◆ Exercise instructions: Only the lines below starting at the one containing "Task: estimate the HSE06 result for a (001)" and ending at the one containing "A: The ionization energy is 4.61 eV." belong in the answer, each copied exactly.

◆ Records provided:
__________

First-principles data

Calculations on Ba2Ir in Cmcm with PBE yield a net moment of 0.00 μB/atom.

With r²SCAN, we obtain for Sr3YScO6 in R-3c a net moment of 0.00 μB/atom.

Calculations on CsCdCl3 in P63/mmc with r2SCAN+rVV10 yield a net moment of 0.00 μB/atom.

Calculations on 3R-Lu2CCl2 with r2SCAN+rVV10 yield a net moment of 0.00 μB/atom.

Calculations on Ca3Cu2P2S in P63/mmc with r2SCAN+rVV10 yield a net moment of 0.00 μB/atom.

With r²SCAN, we obtain for YCu2O2Cl in Cmmm a net moment of 0.00 μB/atom.

With r2SCAN+rVV10, we obtain for PtSbS in P213 a net moment of 0.00 μB/atom.

Calculations on Mg3Rh8In4Sn3 in Cmmm with r²SCAN yield a net moment of 0.00 μB/atom.

With r2SCAN+rVV10, we obtain for Yb3SiO in Pnma a net moment of 0.00 μB/atom.

Calculations on La2C2Te in C2/m with r²SCAN yield a net moment of 0.00 μB/atom.

Calculations on Ca2SiO4 in P21/c with r²SCAN yield a net moment of 0.00 μB/atom.

Calculations on CaSc2Se4 in Pnma with r2SCAN+rVV10 yield a net moment of 0.00 μB/atom.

First-principles data

The neutral aluminum vacancy (next to 2 As and 2 P) in ordered AlP0.5As0.5 in C2 (36 atoms per supercell) was studied in DFT-LDA (remark: doubtful: the cell, or its vacuum, may be too small for this result), where its total magnetic moment per cell equals 0.951 μB and its largest single-site spin moment (m_max) equals 0.201 μB.
Within r2SCAN+D4, Bi substituting for S (site 2 of 4) in SrB2S4 in Cc (1 in 24) is found to have a total magnetic moment per cell of 1 μB.
Within r2SCAN meta-GGA, I substituting for Te in Ag2ZnSnS3Te in P1 (1 in 5) (remark: doubtful: the moment doesn't fit the electron count, so bands are partly filled on this k-mesh) is found to have a total magnetic moment per cell of 0.750 μB and a largest single-site spin moment (m_max) of 0.141 μB.
A substitutional selenium impurity at the oxygen site (site 2 of 3) in SrVP2O8 in C2/m (1-in-24 replacement) was studied in r2SCAN meta-GGA, where its total magnetic moment per cell equals 3 μB and its largest single-site spin moment (m_max) equals 0.874 μB.
A substitutional arsenic impurity at the selenium site (next to 1 Ga and 3 V) in V3CoGaSe8 in R3m (1-in-16 replacement) was studied in MS-PBEl, where its total magnetic moment per cell equals 9.001 μB and its largest single-site spin moment (m_max) equals 1.419 μB.
Within HSE06 hybrid DFT, the neutral silver vacancy in CsAgCl2 in P4/nmm (32 atoms per supercell) (remark: doubtful) is found to have a total magnetic moment per cell of 1 μB.
A substitutional copper impurity at the magnesium site in MgZrN2 in Pnma (1-in-8 replacement) was studied in DFT (PBEsol), where its total magnetic moment per cell equals 1 μB and its largest single-site spin moment (m_max) equals 0.408 μB.
Within DD-RSH-CAM, the neutral hydrogen vacancy in LiAcSbH in P3m1 (32 atoms per supercell) is found to have a total magnetic moment per cell of 1 μB and a largest single-site spin moment (m_max) of 0.056 μB.
The neutral antimony vacancy (next to 3 Ga and 1 In) in ordered In0.4Ga0.6P0.2Sb0.8 in Cm (30 atoms per supercell) was studied in HSE06 hybrid DFT (remark: doubtful), where its total magnetic moment per cell equals 1 μB.
Mg substituting for Sn in rutile SnO2 in P42/mnm (1 in 8) was studied in DFT (PBEsol) (remark: doubtful: the moment doesn't fit the electron count, so bands are partly filled on this k-mesh), where its total magnetic moment per cell equals 1.654 μB and its largest single-site spin moment (m_max) equals 0.191 μB.
Within r2SCAN meta-GGA, Co substituting for Ge in ZnGeO3 in Pnma (1 in 8) (remark: doubtful: the run may have ended in a false, metastable or unconverged electronic or spin state) is found to have a total magnetic moment per cell of 5 μB and a largest single-site spin moment (m_max) of 3.200 μB.
Within DFT-LDA, a neutral Cd vacancy (site 2 of 4) in MgCd2S3 in Cm (36-atom cell) (remark: doubtful: the moment doesn't fit the electron count, so bands are partly filled on this k-mesh) is found to have a total magnetic moment per cell of 1.563 μB and a largest single-site spin moment (m_max) of 0.162 μB.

DFT results

Q: What does HSE06@PBE give for Ga3P2As(010) surface in Imm2 (5.8 Å thick film)?
A: The ionization energy is 5.49 eV.

Task: estimate the PBE0@PBE result for LiSrSb(010) surface in Pnma (9.5 Å thick film).
Answer: ionization energy 3.77 eV

Q: What does HSE06@PBE give for a (100) slab of hafnium oxide (HfO2) in P4_2/nmc (8.9 Å thick film)?
A: The ionization energy is 6.24 eV.

Q: What does LDA give for the (11-20) surface of MgZnO2 in R3m (4.9 Å film)?
A: The ionization energy is 5.88 eV.

Task: estimate the HSE06 result for AlBN2(11-20) surface in P3m1 (7.1 Å thick film).
Answer: ionization energy 5.74 eV

Q: What does PBE give for Sc2GaN3(10-10) surface in P-3m1 (5.4 Å thick film)?
A: The ionization energy is 5.22 eV.

Task: estimate the HSE06 result for a (001) slab of lithium hexafluorotitanate (Li2TiF6) in P4_2/mnm (18.1 Å thick film).
Answer: ionization energy 9.98 eV

Q: What does HSE06 give for a free-standing 2D crystal of alpha-tin selenide in Pnma (1 ML)?
A: The ionization energy is 4.61 eV.
Measurements on SnSe (orthorhombic (GeS-type, Pnma)) find an ionisation energy of 4.92 eV ((100) face, XPS secondary cut-off).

Formula, Symmetry, Functional, Result, experimental value
SrLaRu₂Ge₂, "P4mm, no. 99", r2SCAN, plasma energy 2.5 eV; root mean square Fermi speed 0.28 ×10⁶ m/s; states of both spins at Fermi level 0.73 per eV per atom; electron phonon coupling lambda 0.40; transport electron phonon coupling 0.44; phonon energy below which half of the transport coupling lies 13 meV, -
Mg₄In₂N, "I4₁/amd, no. 141", r2SCAN, plasma energy 3.8 eV; root mean square Fermi speed 0.84 ×10⁶ m/s; coupling weighted logarithmic mean phonon energy 18 meV; coupling weighted root mean square phonon energy 26 meV; lambda times mean square phonon energy 110 meV²; phonon energy below which half of lambda lies 18 meV, -
Co₂Al₉, "P2₁/c, no. 14", r2SCAN, plasma energy 3.2 eV; root mean square Fermi speed 0.48 ×10⁶ m/s; states of both spins at Fermi level 0.25 per eV per atom; electron phonon coupling lambda 0.27; transport electron phonon coupling 0.27; phonon energy below which half of the transport coupling lies 28 meV, -
hcp Al, -, r2SCAN, plasma energy (a) 12 eV; plasma energy (c) 13 eV, "Al (Fm-3m): plasma energy 15.1 eV (Drude plasma energy), plasma energy 15 eV"
SrPtSi, "P2₁3, no. 198", PBEsol + spin-orbit coupling, plasma energy 2.5 eV; root mean square Fermi speed 0.54 ×10⁶ m/s; states of both spins at Fermi level 0.19 per eV per atom; electron phonon coupling lambda 0.17; transport electron phonon coupling 0.16; phonon energy below which half of the transport coupling lies 13 meV, -
Mo₂C, "R3̄m, no. 166", r2SCAN, plasma energy 6.1 eV; root mean square Fermi speed 0.61 ×10⁶ m/s; states of both spins at Fermi level 0.48 per eV per atom; electron phonon coupling lambda 0.51; transport electron phonon coupling 0.52; phonon energy below which half of the transport coupling lies 23 meV, "Mo2C (Pbcn): electron–phonon coupling constant 0.51 (polycrystal, by McMillan's formula, inverted McMillan formula)"
Cu₃Si, "Pmmn, no. 59", r2SCAN, plasma energy (a) 8.0 eV; plasma energy (b) 7.1 eV; plasma energy (c) 6.5 eV, -
orthorhombic Mo₂NiB₂, -, r2SCAN, plasma energy 3.4 eV; root mean square Fermi speed 0.37 ×10⁶ m/s; coupling weighted logarithmic mean phonon energy 30 meV; coupling weighted root mean square phonon energy 38 meV; lambda times mean square phonon energy 360 meV²; phonon energy below which half of lambda lies 27 meV, -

DFT results

PBEsol predicts that cubic perovskite BaMoO3 (#221) has a volume of 13 Å³/atom.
First-principles data

orthorhombic cadmium scandium indium sulfide (CdScInS4) (Imma, orthorhombic); DFT-r2SCAN; average volume per atom: 23 A^3/atom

compound	space group	system	functional	remark	E_surf [J/m2]
L12 MnPt3	-	(111)-oriented surface, 8.9 Å film	GGA-PBE	doubtful: it includes the strain energy of another functional's geometry	1.57
VCoCu	Imm2	(010) surface, 14.0 Å film	GGA-PBEsol	-	3.10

Computed values

compound, theory, remark, bond-breaking enthalpy at 298 K [kJ mol⁻¹], reaction entropy at 298 K and 1 bar [J/(mol K)]
gas-phase reaction AlH2(tBu) → AlH2 + tBu, PBE0-D3(BJ), not checked against measurements, 264.5, 165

Computed values

Q: What does SOGGA give for TiWSi2O8 (space group Imm2) (remark: doubtful: the cell and its end members may not have kept one structure)?
A: The energy of mixing from WSiO4 and TiSiO4 in the I41md structure is -6.867 meV/atom.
[BEEF-vdW] MoNbS2Se2 (Amm2): average volume per atom = 21.5 Å^3/atom
[r2SCAN] paramelaconite (Cu4O3): average volume per atom = 11.8 Å^3/atom [lab value: volume = 12.09 Å³/atom (diffraction)]
[r2SCAN] W3Ti2Ta (No. 123): average volume per atom = 16.2 Å^3/atom
[LDA] La2OS2 (No. 72): average volume per atom = 21.4 Å^3/atom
| Formula | Space group | System | Theory | Remark | Result |
|---|---|---|---|---|---|
| BaZn2Pb3S6 | C2/m | - | MS0 | doubtful: it includes the strain energy of another functional's geometry | formation energy -0.71 eV per atom |
| ordered WGe<sub>0.5</sub>Si<sub>1.5</sub> | P4/mmm | - | PET-OMAD-S (machine-learned potential) | - | elastic constant C44 160.5 GPa; Poisson's ratio (Hill average) 0.192; longitudinal speed of sound in a polycrystal 6.337 km/s; transverse speed of sound in a polycrystal 3.912 km/s; elastic Debye temperature 536.1 K |
| Hf<sub>2</sub>TiSiC<sub>4</sub> | P3m1 | P = 2 GPa | r2SCAN | - | volume 13.7 Å³ per atom |
| Ir<sub>2</sub>AuZn<sub>4</sub> | Cmmm | - | BLYP | - | density of states within about 0.2 eV of the Fermi level 0.261 states/eV per atom |
| Cu2CdSiTe3S | Cm | - | r2SCAN | - | hole mass (harmonic mean over directions) 0.249 m_e; highest zone-centre vibration of the computed cell 431.8 cm⁻¹; energy of mixing from Cu2CdSiS4 and Cu2CdSiTe4 in the I-42m structure 28.41 meV/atom |
| Zn2SnSe4 | I-42m | - | PBEsol | - | bulk modulus 36 GPa |
| V<sub>2</sub>SiO<sub>5</sub> | I4<sub>1</sub>/amd | uniaxial [001] strain of -1.5% | HSE06 | - | calculated band gap 2.28 eV |
| GaPO2Se2 | P1 | - | r2SCAN+D3(BJ)-ATM | doubtful: it includes the strain energy of another functional's geometry | formation energy -1.22 eV per atom |
| YLuNb<sub>2</sub>O<sub>8</sub> | Cm | - | MACE-MPA-0 (machine-learned potential) | - | bulk modulus 129 GPa |
| Ca4PbTe5 | I4/mmm | - | r2SCAN | - | lowest optical phonon at the zone centre (negative if imaginary) 29.16 cm⁻¹; mean electronic relative permittivity 8.347; long-wavelength refractive index (mean over directions) 2.889 |
| Na<sub>2</sub>CaGeCl<sub>6</sub> | R3 | P = 1 GPa | r2SCAN | - | static dielectric constant 12.4 |
| Sb<sub>2</sub>SnSe<sub>5</sub> | P1 | (001) in-plane biaxial strain of -1.6% | rVV10 | - | lowest optical phonon at the zone centre (negative if imaginary) 34.53 cm⁻¹ |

Computed values

Crystal  System  Functional  Remark  log₁₀ of the Arrhenius prefactor for the surface reaction starting from the adsorbed state, in s⁻¹, at 250 °C  log10 of the first-order rate constant for reaction of the adsorbed species, in s⁻¹, at 250 °C
amorphous SiO2 with 4.1 OH per nm²  reaction O-H* + Ru(tmm)(CO)3 → O-Ru(CO)3(tmm·H)* (Ru(tmm)(CO)3 = tricarbonyl(trimethylenemethane)ruthenium) at a full inhibitor layer of butylphosphonic acid (bound by BuPO3H2 + OH* → PC4H10O3* + H2O; 3.4 per nm²), 1.45 nm² cell, gas at 10 Pa  transition-state theory on r2SCAN+rVV10  not checked against measurements; a structure isn't fully relaxed; from a constrained structure, not a true saddle; one patch of a glass that a learned potential made; the slab has a lower form; with estimated vibrations  11.9  -21.8
a-Al2O3 with an OH site density of 7.2 sites/nm²  reaction [C2H2N3]* + Mo(CO)6 → [C2H2N3]Mo(CO)5* + CO at a full inhibitor layer of 1,2,4-triazole (bound by triazole + OH* → C2H2N3* + H2O; 2.7 per nm²), less one molecule per cell,, supercell area 1.11 nm², p_gas = 10 Pa  transition-state theory on r2SCAN+rVV10  not checked against measurements; an unconfirmed saddle; one patch of a glass that a learned potential made; the slab has a lower form; with estimated vibrations  12.9  -0.3
clean NiAl (110) facet  reaction MoO2Cl2 → MoOCl2* + O*, supercell area 0.92 nm², p_gas = 10 Pa  transition-state theory on r2SCAN+rVV10  this method missed its lab check on sticking probabilities; a structure isn't fully relaxed; other bonds change too; with estimated vibrations  13.0  7.2
clean Mo(110)  reaction [C4H7O]* + Mo(PhEt)2 → [C4H7O]Mo(PhEt)* + PhEt (Mo(PhEt)2 = bis(ethylbenzene)molybdenum) at a full inhibitor layer of butanal (bound by butanal → C4H7O* + ½ H2; 5.9 per nm²), less one molecule per cell,, supercell area 1.54 nm², p_gas = 10 Pa  transition-state theory on r2SCAN+rVV10  not checked against measurements; from a constrained structure, not a true saddle; the true top may be higher; with estimated vibrations  12.5  -16.7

__________

◆ Reply:
Task: estimate the HSE06 result for a (001) slab of lithium hexafluorotitanate (Li2TiF6) in P4_2/mnm (18.1 Å thick film).
Answer: ionization energy 9.98 eV

Q: What does HSE06 give for a free-standing 2D crystal of alpha-tin selenide in Pnma (1 ML)?
A: The ionization energy is 4.61 eV.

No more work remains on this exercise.